Tuesday, January 28, 2014

Judgment and Low Expectations


Certainly, the people closest to you want what’s best for you.  They want you to be safe, secure, and, if possible, happy.  Sometimes they want these things for us even more than we want them for ourselves.  This is loving, caring, and compassionate.  And it can be a burden that holds us back from our true potential.


After a year of not working due to the difficulties of my bipolar disorder, I abandoned hope of returning to the executive ranks I had belonged to and took a job in human services, supporting people with developmental disabilities.  It was challenging, rewarding, and important work.  It paid very little.  I was back in the workforce and establishing my independence just as I was 40 and back living with my parents.  My passion for business and economics became hobbies, stuff I read about, and I lowered my expectations of what I could accomplish.  So did the people around me.

I did well in the job, helping a couple of clients manage a mailroom and deliver packages.  Daily deliveries enabled me to meet people throughout the company, and an executive in facilities took an interest in me.  When he discovered my background, he offered me a demanding job with tremendous potential in the business end of the corporation.  Excited and looking forward, I took the offer home.

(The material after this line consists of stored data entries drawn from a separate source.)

Relaxed structures: Ba2MgAl7

One point defect at a time was put into Ba2MgAl7: Al vacancy (site 1 of 5); Al vacancy (site 3 of 5); Ba vacancy. The perfect cell has 30 atoms. Its lattice was held, and the atoms relaxed.

Ba2MgAl7 (P-4m2), relaxed in PBEsol:
{"group": "P-4m2", "cell": {"a": 4.539, "c": 11.463}, "sites": [["Al", "1b", 0.5, 0.5, 0], ["Al", "1c", 0.5, 0.5, 0.5], ["Al", "1d", 0, 0, 0.5], ["Al", "2g", 0, 0.5, 0.1386], ["Al", "2g", 0, 0.5, 0.3703], ["Ba", "2g", 0, 0.5, 0.7419], ["Mg", "1a", 0, 0, 0]]}

A neutral Al vacancy (site 1 of 5) in Ba2MgAl7 (P-4m2), 30-atom cell, relaxed in r2SCAN:
{"group": "C222", "cell": {"a": 6.496, "b": 19.488, "c": 11.55}, "sites": [["Al", "2c", 0, 0.5, 0.5], ["Al", "2d", 0, 0, 0.5], ["Al", "4g", 0, 0.1696, 0], ["Al", "4h", 0, 0.1658, 0.5], ["Al", "4h", 0, 0.3349, 0.5], ["Al", "4k", 0.25, 0.25, 0.1384], ["Al", "4k", 0.25, 0.25, 0.3728], ["Al", "8l", 0.2395, 0.0869, 0.8643], ["Al", "8l", 0.2485, 0.0834, 0.6297], ["Ba", "4k", 0.25, 0.25, 0.7403], ["Ba", "8l", 0.2466, 0.4175, 0.2547], ["Mg", "2a", 0, 0, 0], ["Mg", "4g", 0, 0.3322, 0]]}

A neutral Al vacancy (site 1 of 5) in Ba2MgAl7 (P-4m2), 30-atom cell, relaxed in PBEsol:
{"group": "C222", "cell": {"a": 6.42, "b": 19.259, "c": 11.463}, "sites": [["Al", "2c", 0, 0.5, 0.5], ["Al", "2d", 0, 0, 0.5], ["Al", "4g", 0, 0.169, 0], ["Al", "4h", 0, 0.1656, 0.5], ["Al", "4h", 0, 0.335, 0.5], ["Al", "4k", 0.25, 0.25, 0.1396], ["Al", "4k", 0.25, 0.25, 0.3721], ["Al", "8l", 0.2445, 0.0854, 0.8644], ["Al", "8l", 0.2496, 0.0832, 0.6313], ["Ba", "4k", 0.25, 0.25, 0.7398], ["Ba", "8l", 0.2489, 0.417, 0.2567], ["Mg", "2a", 0, 0, 0], ["Mg", "4g", 0, 0.332, 0]]}

A neutral Al vacancy (site 3 of 5) in Ba2MgAl7 (P-4m2), 30-atom cell, relaxed in r2SCAN:
{"group": "C222", "cell": {"a": 6.496, "b": 19.488, "c": 11.55}, "sites": [["Al", "2b", 0, 0.5, 0], ["Al", "2c", 0, 0.5, 0.5], ["Al", "4g", 0, 0.1647, 0], ["Al", "4h", 0, 0.1699, 0.5], ["Al", "4h", 0, 0.3271, 0.5], ["Al", "4k", 0.25, 0.25, 0.1338], ["Al", "4k", 0.25, 0.25, 0.3664], ["Al", "8l", 0.241, 0.4123, 0.6218], ["Al", "8l", 0.2483, 0.0825, 0.8579], ["Ba", "4k", 0.25, 0.25, 0.7479], ["Ba", "8l", 0.249, 0.083, 0.2639], ["Mg", "2a", 0, 0, 0], ["Mg", "4g", 0, 0.3362, 0]]}

A neutral Al vacancy (site 3 of 5) in Ba2MgAl7 (P-4m2), 30-atom cell, relaxed in PBEsol:
{"group": "C222", "cell": {"a": 6.42, "b": 19.259, "c": 11.463}, "sites": [["Al", "2b", 0, 0.5, 0], ["Al", "2c", 0, 0.5, 0.5], ["Al", "4g", 0, 0.1643, 0], ["Al", "4h", 0, 0.1704, 0.5], ["Al", "4h", 0, 0.3284, 0.5], ["Al", "4k", 0.25, 0.25, 0.134], ["Al", "4k", 0.25, 0.25, 0.3653], ["Al", "8l", 0.2473, 0.0823, 0.856], ["Al", "8l", 0.2487, 0.4145, 0.6211], ["Ba", "4k", 0.25, 0.25, 0.7467], ["Ba", "8l", 0.2486, 0.4165, 0.2635], ["Mg", "2a", 0, 0, 0], ["Mg", "4g", 0, 0.3367, 0]]}

A neutral Ba vacancy in Ba2MgAl7 (P-4m2), 30-atom cell, relaxed in r2SCAN:
29
Lattice="4.5933 4.5933 0 -4.5933 9.1867 0 0 0 11.5497" pbc="T T T"
Mg -0.01 0.038 0.035
Al 2.297 2.312 0.013
Mg 0.01 4.556 0.035
Al -2.297 6.89 0.021
Al 2.296 6.875 0.013
Mg 0 9.187 0.009
Al 2.297 4.593 1.623
Al 2.314 9.145 1.605
Al -2.314 9.229 1.605
Ba 0.009 6.883 2.989
Ba -0.009 11.49 2.989
Al -2.256 4.554 4.273
Al 2.297 4.593 4.255
Al -2.337 9.226 4.273
Al -0.017 0.059 5.745
Al 2.238 2.315 5.749
Al 0.017 4.534 5.745
Al 2.356 6.871 5.749
Al -2.297 6.89 5.754
Al 0 9.187 5.753
Al 0.014 6.87 7.248
Al -0.014 11.503 7.248
Al 0 2.297 7.3
Ba 2.297 4.593 8.577
Ba -2.292 9.187 8.562
Ba 2.292 9.186 8.562
Al 0 2.297 9.963
Al 0 6.877 9.959
Al 0 11.496 9.959

A neutral Ba vacancy in Ba2MgAl7 (P-4m2), 30-atom cell, relaxed in PBEsol:
29
Lattice="4.5394 4.5394 0 -4.5394 9.0788 0 0 0 11.4634" pbc="T T T"
Mg -0.007 0.027 0.026
Al 2.278 2.284 0.004
Mg 0.007 4.512 0.026
Al -2.27 6.809 0.022
Al 2.261 6.794 0.004
Mg 0 9.079 0.006
Al 2.27 4.539 1.612
Al 2.285 9.039 1.6
Al -2.285 9.119 1.6
Ba 0.008 6.804 2.972
Ba -0.008 11.353 2.972
Al -2.23 4.501 4.232
Al 2.27 4.539 4.217
Al -2.309 9.117 4.232
Al -0.016 0.044 5.712
Al 2.225 2.288 5.715
Al 0.016 4.495 5.712
Al -2.27 6.809 5.709
Al 2.314 6.791 5.715
Al 0 9.079 5.709
Al 0.01 6.794 7.211
Al -0.01 11.364 7.211
Al 0 2.27 7.258
Ba 2.27 4.539 8.513
Ba -2.267 9.081 8.496
Ba 2.267 9.076 8.496
Al 0 2.27 9.881
Al -0.004 6.799 9.871
Al 0.004 11.358 9.871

My parents had seen the worst of my suffering.  Like many, they attributed the emergence of my bipolar disorder to the intense stress I faced in sales management.  They emotionally supported me as I recovered, and now saw me as stable and healthy, yet vulnerable.  To risk my health for a job seemed dangerous to them.  In their love, they judged any efforts of mine to expand my potential and dream big dreams unsettling.  Safety trumped achievement, and they argued vehemently, and convincingly, against my taking the job.  I went to work the next day and turned the offer down.  I set aside ambition for security.  I accepted the low expectations that society, and those closest to me, have for the mentally ill.

We all too often judge the mentally ill who are managing their lives well as just well enough.  They seem so rare, so delicate, and so robbed of their potential by the acceptance of the diminished expectations of both society and those closest to them.  Such low expectations follow the severe judgment that the mentally ill are compromised in their ability to undergo the stress required to excel at anything.  So often we settle into average, or less than average lives - leaving our true talents untapped.  It’s as if one of the keys to wellness is to play it safe and risk nothing.  To succeed at mediocrity is accepted as low expectations are set, and met.

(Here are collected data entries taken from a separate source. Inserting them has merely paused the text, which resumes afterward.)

Relaxed structures: In2Ga4PSb5

One point defect at a time was put into In2Ga4PSb5: P vacancy; Sb-on-Ga antisite (site 2 of 4); Sb vacancy (site 5 of 5). The perfect cell has 48 atoms. Its lattice was held, and the atoms relaxed.

In2Ga4PSb5 (P3m1), relaxed in PBEsol:
{"group": "P3m1", "cell": {"a": 4.328, "c": 21.501}, "sites": [["Ga", "1b", "1/3", "2/3", 0.5072], ["Ga", "1b", "1/3", "2/3", 0.8303], ["Ga", "1c", "2/3", "1/3", 0.3428], ["Ga", "1c", "2/3", "1/3", 0.9952], ["In", "1b", "1/3", "2/3", 0.1669], ["In", "1c", "2/3", "1/3", 0.6541], ["P", "1c", "2/3", "1/3", 0.5357], ["Sb", "1b", "1/3", "2/3", 0.0362], ["Sb", "1b", "1/3", "2/3", 0.383], ["Sb", "1b", "1/3", "2/3", 0.7076], ["Sb", "1c", "2/3", "1/3", 0.2197], ["Sb", "1c", "2/3", "1/3", 0.8716]]}

A neutral P vacancy in In2Ga4PSb5 (P3m1), 48-atom cell, spin-polarized, relaxed in PBEsol:
{"group": "P3m1", "cell": {"a": 8.657, "c": 21.501}, "sites": [["Ga", "1a", 0, 0, 0.0026], ["Ga", "1a", 0, 0, 0.6527], ["Ga", "1c", "2/3", "1/3", 0.1707], ["Ga", "1c", "2/3", "1/3", 0.4859], ["Ga", "3d", 0.001, 0.5005, 0.6522], ["Ga", "3d", 0.0014, 0.5007, 0.0078], ["Ga", "3d", 0.1627, 0.3253, 0.1758], ["Ga", "3d", 0.1765, 0.353, 0.4823], ["In", "1a", 0, 0, 0.4432], ["In", "1c", "2/3", "1/3", 0.8334], ["In", "3d", 0.0189, 0.5095, 0.3377], ["In", "3d", 0.1675, 0.3351, 0.8315], ["P", "3d", 0.0048, 0.5024, 0.4572], ["Sb", "1a", 0, 0, 0.1257], ["Sb", "1a", 0, 0, 0.7772], ["Sb", "1c", "2/3", "1/3", 0.2927], ["Sb", "1c", "2/3", "1/3", 0.6116], ["Sb", "1c", "2/3", "1/3", 0.9657], ["Sb", "3d", 0.0038, 0.5019, 0.1323], ["Sb", "3d", 0.1341, 0.2683, 0.2989], ["Sb", "3d", 0.1668, 0.3337, 0.6089], ["Sb", "3d", 0.1678, 0.3356, 0.9632], ["Sb", "3d", 0.5009, 0.0018, 0.7767]]}

A neutral P vacancy in In2Ga4PSb5 (P3m1), 48-atom cell, spin-polarized, relaxed in r2SCAN:
{"group": "P3m1", "cell": {"a": 8.692, "c": 21.609}, "sites": [["Ga", "1a", 0, 0, 0.0028], ["Ga", "1a", 0, 0, 0.6528], ["Ga", "1c", "2/3", "1/3", 0.17], ["Ga", "1c", "2/3", "1/3", 0.487], ["Ga", "3d", 0.0002, 0.5001, 0.6535], ["Ga", "3d", 0.0009, 0.5005, 0.0066], ["Ga", "3d", 0.1637, 0.3274, 0.1738], ["Ga", "3d", 0.1784, 0.3568, 0.4843], ["In", "1a", 0, 0, 0.4532], ["In", "1c", "2/3", "1/3", 0.833], ["In", "3d", 0.017, 0.5085, 0.3374], ["In", "3d", 0.1671, 0.3341, 0.8315], ["P", "3d", 0.0061, 0.5031, 0.4571], ["Sb", "1a", 0, 0, 0.1253], ["Sb", "1a", 0, 0, 0.7769], ["Sb", "1c", "2/3", "1/3", 0.292], ["Sb", "1c", "2/3", "1/3", 0.6124], ["Sb", "1c", "2/3", "1/3", 0.9647], ["Sb", "3d", 0.0027, 0.5014, 0.1307], ["Sb", "3d", 0.1374, 0.2748, 0.2962], ["Sb", "3d", 0.1674, 0.3348, 0.9628], ["Sb", "3d", 0.1676, 0.3352, 0.6103], ["Sb", "3d", 0.5007, 0.0014, 0.7773]]}

A neutral Sb-on-Ga antisite (site 2 of 4) in In2Ga4PSb5 (P3m1), 48-atom cell, relaxed in PBEsol:
48
Lattice="8.6566 0 0 -4.3283 7.4969 0 0 0 21.5013" pbc="T T T"
Sb 0.632 2.157 0.134
Ga 4.368 2.532 0.125
Ga -2.15 6.223 0.129
Ga 2.178 6.258 0.062
Sb 2.124 6.272 2.739
Sb 4.185 2.537 2.769
Sb -2.25 6.362 2.774
Sb -0.166 2.597 2.861
Ga 6.34 1.258 3.642
Ga 2.006 1.348 3.706
Ga 4.281 5.037 3.654
Ga -0.075 5.125 3.652
Sb 2.156 1.263 6.33
Sb 6.469 1.263 6.283
Sb -0.02 5.025 6.289
Sb 4.312 5.013 6.294
In -0.019 2.517 7.434
In 2.151 6.263 7.446
In 4.328 2.517 7.464
In -2.18 6.252 7.466
P -0.05 2.52 9.98
P 4.291 2.519 10.004
P -2.2 6.264 10.006
P 2.13 6.262 9.985
Ga 2.114 1.274 10.611
Ga 6.452 1.262 10.603
Ga -0.033 5.011 10.604
Ga 4.29 5.019 10.608
Sb 2.152 1.239 13.284
Sb 6.488 1.255 13.271
Sb -0.015 4.99 13.272
Sb 4.277 5.009 13.273
Ga 4.323 2.506 14.128
Ga -2.19 6.22 14.13
Ga -0.006 2.496 14.169
Ga 2.122 6.264 14.182
Sb -0.354 2.533 16.802
Sb 4.179 2.541 16.763
Sb 2.188 6.186 16.836
Sb -2.083 6.418 16.758
In 1.896 1.44 17.886
In 4.479 5.044 17.863
In 6.204 1.145 18.021
In -0.023 5.013 17.966
Sb 3.312 0.608 20.154
Sb 4.356 5.008 20.685
Sb 6.65 1.312 20.81
Sb 0.044 4.861 20.79

A neutral Sb vacancy (site 5 of 5) in In2Ga4PSb5 (P3m1), 48-atom cell, spin-polarized, relaxed in PBEsol:
{"group": "P3m1", "cell": {"a": 8.657, "c": 21.501}, "sites": [["Ga", "1a", 0, 0, 0.006], ["Ga", "1a", 0, 0, 0.6405], ["Ga", "1c", "2/3", "1/3", 0.1676], ["Ga", "1c", "2/3", "1/3", 0.4959], ["Ga", "3d", 0.0011, 0.5006, 0.9998], ["Ga", "3d", 0.1664, 0.3329, 0.4956], ["Ga", "3d", 0.1677, 0.3354, 0.1686], ["Ga", "3d", 0.5036, 0.0072, 0.6676], ["In", "1a", 0, 0, 0.3465], ["In", "1c", "2/3", "1/3", 0.8256], ["In", "3d", 0.1242, 0.2484, 0.8248], ["In", "3d", 0.5002, 0.0005, 0.3476], ["P", "1a", 0, 0, 0.4656], ["P", "3d", 0.5002, 0.0004, 0.4666], ["Sb", "1a", 0, 0, 0.1292], ["Sb", "1c", "2/3", "1/3", 0.2916], ["Sb", "1c", "2/3", "1/3", 0.6202], ["Sb", "1c", "2/3", "1/3", 0.9588], ["Sb", "3d", 0.0242, 0.5121, 0.7892], ["Sb", "3d", 0.1641, 0.3281, 0.9586], ["Sb", "3d", 0.1674, 0.3348, 0.2923], ["Sb", "3d", 0.1724, 0.3448, 0.6212], ["Sb", "3d", 0.5, 0, 0.1253]]}

A neutral Sb vacancy (site 5 of 5) in In2Ga4PSb5 (P3m1), 48-atom cell, spin-polarized, relaxed in r2SCAN:
{"group": "P3m1", "cell": {"a": 8.692, "c": 21.609}, "sites": [["Ga", "1a", 0, 0, 0.0072], ["Ga", "1a", 0, 0, 0.6375], ["Ga", "1c", "2/3", "1/3", 0.1681], ["Ga", "1c", "2/3", "1/3", 0.4951], ["Ga", "3d", 0.1671, 0.3342, 0.4948], ["Ga", "3d", 0.1676, 0.3352, 0.169], ["Ga", "3d", 0.5002, 0.0005, 0.0012], ["Ga", "3d", 0.5038, 0.0076, 0.6658], ["In", "1a", 0, 0, 0.3457], ["In", "1c", "2/3", "1/3", 0.8269], ["In", "3d", 0.1312, 0.2624, 0.8279], ["In", "3d", 0.5002, 0.0005, 0.3464], ["P", "1a", 0, 0, 0.4649], ["P", "3d", 0.5002, 0.0004, 0.4653], ["Sb", "1a", 0, 0, 0.13], ["Sb", "1c", "2/3", "1/3", 0.2918], ["Sb", "1c", "2/3", "1/3", 0.619], ["Sb", "1c", "2/3", "1/3", 0.96], ["Sb", "3d", 0.0169, 0.5084, 0.7873], ["Sb", "3d", 0.1645, 0.3289, 0.9611], ["Sb", "3d", 0.1672, 0.3344, 0.2923], ["Sb", "3d", 0.1721, 0.3442, 0.6202], ["Sb", "3d", 0.5001, 0.0002, 0.1263]]}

Mindfulness meditation can help us to overcome the negative self-judgment that leads us to lower our expectations of our own potential, in accord with the low expectations we face in society.  In the mindful practice of recognizing and releasing thoughts, we soon discover how many of our thoughts are thoughts of self-judgment.  Investigation into these thoughts reveals that they are mere constructs, not reflections of our true nature, but projections of fears and insecurities that conspire to hold us back.  Instead of accepting the burden of false self-judgment, meditation that promotes nonjudgmental awareness, including self-awareness, can help us set aside and get beyond the negative thinking that leads to low expectations and little else.  It’s not a question of whether our thoughts are right or wrong.  It’s that our thoughts often have no grounding in reality.  Severe self-judgment rarely stands up to serious introspection.  Quite simply, we are each more capable of happiness than we expect ourselves to be.

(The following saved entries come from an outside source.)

Relaxed structures: Sc3Cu4Ge4

In Sc3Cu4Ge4, one Sc atom in 9 (6-fold site) was replaced by Mn or Zr. All runs used one cell of 33 atoms, in which the atoms and the lattice relaxed.

Sc3Cu4Ge4 (C2/m), relaxed in r2SCAN:
{"group": "C2/m", "cell": {"a": 7.641, "b": 13.281, "c": 4.006, "beta": 121.6}, "sites": [["Cu", "8j", 0.1936, 0.1721, 0.6933], ["Ge", "4g", 0, 0.2168, 0], ["Ge", "4i", 0.1933, 0.5, 0.1934], ["Sc", "2a", 0, 0, 0], ["Sc", "4h", 0, 0.3728, 0.5]]}

Sc3Cu4Ge4 (C2/m), relaxed in PBEsol:
{"group": "C2/m", "cell": {"a": 7.589, "b": 13.189, "c": 3.978, "beta": 121.59}, "sites": [["Cu", "8j", 0.1937, 0.1721, 0.6934], ["Ge", "4g", 0, 0.2171, 0], ["Ge", "4i", 0.1942, 0.5, 0.1943], ["Sc", "2a", 0, 0, 0], ["Sc", "4h", 0, 0.3734, 0.5]]}

Sc3Cu4Ge4 (C2/m), relaxed in HSE06:
{"group": "C2/m", "cell": {"a": 7.673, "b": 13.347, "c": 4.017, "beta": 121.57}, "sites": [["Cu", "8j", 0.1941, 0.172, 0.694], ["Ge", "4g", 0, 0.2166, 0], ["Ge", "4i", 0.1923, 0.5, 0.1924], ["Sc", "2a", 0, 0, 0], ["Sc", "4h", 0, 0.3726, 0.5]]}

Mn substituting for Sc (6-fold site) in Sc3Cu4Ge4 (C2/m), 1 in 9, spin-polarized, relaxed in r2SCAN:
{"group": "C2/m", "cell": {"a": 7.633, "b": 13.221, "c": 10.326, "beta": 97.34}, "sites": [["Cu", "8j", 0.039, 0.1731, 0.2322], ["Cu", "8j", 0.1282, 0.3289, 0.4346], ["Cu", "8j", 0.1998, 0.326, 0.8965], ["Ge", "4g", 0, 0.2123, 0], ["Ge", "4i", 0.0364, 0, 0.734], ["Ge", "4i", 0.1306, 0.5, 0.9359], ["Ge", "4i", 0.2065, 0.5, 0.3962], ["Ge", "8j", 0.167, 0.2832, 0.6652], ["Mn", "2a", 0, 0, 0], ["Sc", "4h", 0, 0.1269, 0.5], ["Sc", "4i", 0.1656, 0.5, 0.6663], ["Sc", "8j", 0.1689, 0.3725, 0.165]]}

Mn substituting for Sc (6-fold site) in Sc3Cu4Ge4 (C2/m), 1 in 9, spin-polarized, relaxed in PBEsol:
{"group": "C2/m", "cell": {"a": 7.569, "b": 13.114, "c": 10.243, "beta": 97.14}, "sites": [["Cu", "8j", 0.0396, 0.1734, 0.2328], ["Cu", "8j", 0.1282, 0.3291, 0.4344], ["Cu", "8j", 0.1981, 0.3248, 0.8966], ["Ge", "4g", 0, 0.2089, 0], ["Ge", "4i", 0.0347, 0, 0.7376], ["Ge", "4i", 0.1342, 0.5, 0.9363], ["Ge", "4i", 0.2068, 0.5, 0.3955], ["Ge", "8j", 0.1669, 0.283, 0.665], ["Mn", "2a", 0, 0, 0], ["Sc", "4h", 0, 0.1261, 0.5], ["Sc", "4i", 0.1653, 0.5, 0.666], ["Sc", "8j", 0.1684, 0.3729, 0.1646]]}

Mn substituting for Sc (6-fold site) in Sc3Cu4Ge4 (C2/m), 1 in 9, spin-polarized, relaxed in HSE06:
{"group": "C2/m", "cell": {"a": 7.675, "b": 13.308, "c": 10.372, "beta": 97.56}, "sites": [["Cu", "8j", 0.0383, 0.1726, 0.232], ["Cu", "8j", 0.1286, 0.3287, 0.4346], ["Cu", "8j", 0.2009, 0.327, 0.8966], ["Ge", "4g", 0, 0.2147, 0], ["Ge", "4i", 0.0382, 0, 0.7313], ["Ge", "4i", 0.128, 0.5, 0.9358], ["Ge", "4i", 0.2065, 0.5, 0.3967], ["Ge", "8j", 0.167, 0.2834, 0.6654], ["Mn", "2a", 0, 0, 0], ["Sc", "4h", 0, 0.1274, 0.5], ["Sc", "4i", 0.166, 0.5, 0.6668], ["Sc", "8j", 0.1688, 0.3724, 0.1656]]}

Zr substituting for Sc (6-fold site) in Sc3Cu4Ge4 (C2/m), 1 in 9, relaxed in r2SCAN:
{"group": "C2/m", "cell": {"a": 7.641, "b": 13.261, "c": 10.322, "beta": 97.44}, "sites": [["Cu", "8j", 0.0375, 0.1716, 0.2309], ["Cu", "8j", 0.1296, 0.3277, 0.436], ["Cu", "8j", 0.2056, 0.3281, 0.8986], ["Ge", "4g", 0, 0.2173, 0], ["Ge", "4i", 0.0375, 0, 0.7308], ["Ge", "4i", 0.129, 0.5, 0.935], ["Ge", "4i", 0.204, 0.5, 0.3979], ["Ge", "8j", 0.1661, 0.2832, 0.6672], ["Sc", "4h", 0, 0.1273, 0.5], ["Sc", "4i", 0.1683, 0.5, 0.668], ["Sc", "8j", 0.1656, 0.3729, 0.1677], ["Zr", "2a", 0, 0, 0]]}

Zr substituting for Sc (6-fold site) in Sc3Cu4Ge4 (C2/m), 1 in 9, relaxed in PBEsol:
{"group": "C2/m", "cell": {"a": 7.586, "b": 13.175, "c": 10.249, "beta": 97.43}, "sites": [["Cu", "8j", 0.0375, 0.1715, 0.2309], ["Cu", "8j", 0.1296, 0.3277, 0.436], ["Cu", "8j", 0.2056, 0.3282, 0.8987], ["Ge", "4g", 0, 0.2176, 0], ["Ge", "4i", 0.0372, 0, 0.7309], ["Ge", "4i", 0.1293, 0.5, 0.9348], ["Ge", "4i", 0.2032, 0.5, 0.3983], ["Ge", "8j", 0.1661, 0.283, 0.6673], ["Sc", "4h", 0, 0.1268, 0.5], ["Sc", "4i", 0.1685, 0.5, 0.668], ["Sc", "8j", 0.1657, 0.3734, 0.1676], ["Zr", "2a", 0, 0, 0]]}

Zr substituting for Sc (6-fold site) in Sc3Cu4Ge4 (C2/m), 1 in 9, relaxed in HSE06:
{"group": "C2/m", "cell": {"a": 7.667, "b": 13.32, "c": 10.355, "beta": 97.47}, "sites": [["Cu", "8j", 0.0372, 0.1716, 0.2311], ["Cu", "8j", 0.13, 0.3278, 0.4359], ["Cu", "8j", 0.2052, 0.328, 0.8989], ["Ge", "4g", 0, 0.2167, 0], ["Ge", "4i", 0.0379, 0, 0.731], ["Ge", "4i", 0.129, 0.5, 0.9355], ["Ge", "4i", 0.2048, 0.5, 0.3974], ["Ge", "8j", 0.1661, 0.2835, 0.6673], ["Sc", "4h", 0, 0.1275, 0.5], ["Sc", "4i", 0.1684, 0.5, 0.6681], ["Sc", "8j", 0.1654, 0.3727, 0.1678], ["Zr", "2a", 0, 0, 0]]}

Mindfulness meditation can also help us manage the stress we will surely encounter as we put into play plans to reach our potential.  Risk and effort are required to succeed at anything, including meditation.  We risk the revelation of uncomfortable thoughts as we undertake the hard work of merely accepting ourselves for who we are, not who society insists we be.  But only in this acceptance of our worth and our ability can we see what we can truly accomplish.  I’m willing to bet, if you are able to set self-judgment aside, that this will be more than most people dream possible for you.  In this way, the practice of meditation can facilitate the practice of undertaking a fulfilling, and full, life.  However you define that life through whatever choices you care to make, you can overcome the low expectations and poor self-judgment that hold you back.  Then you can prove society's expectations of the mentally ill wrong.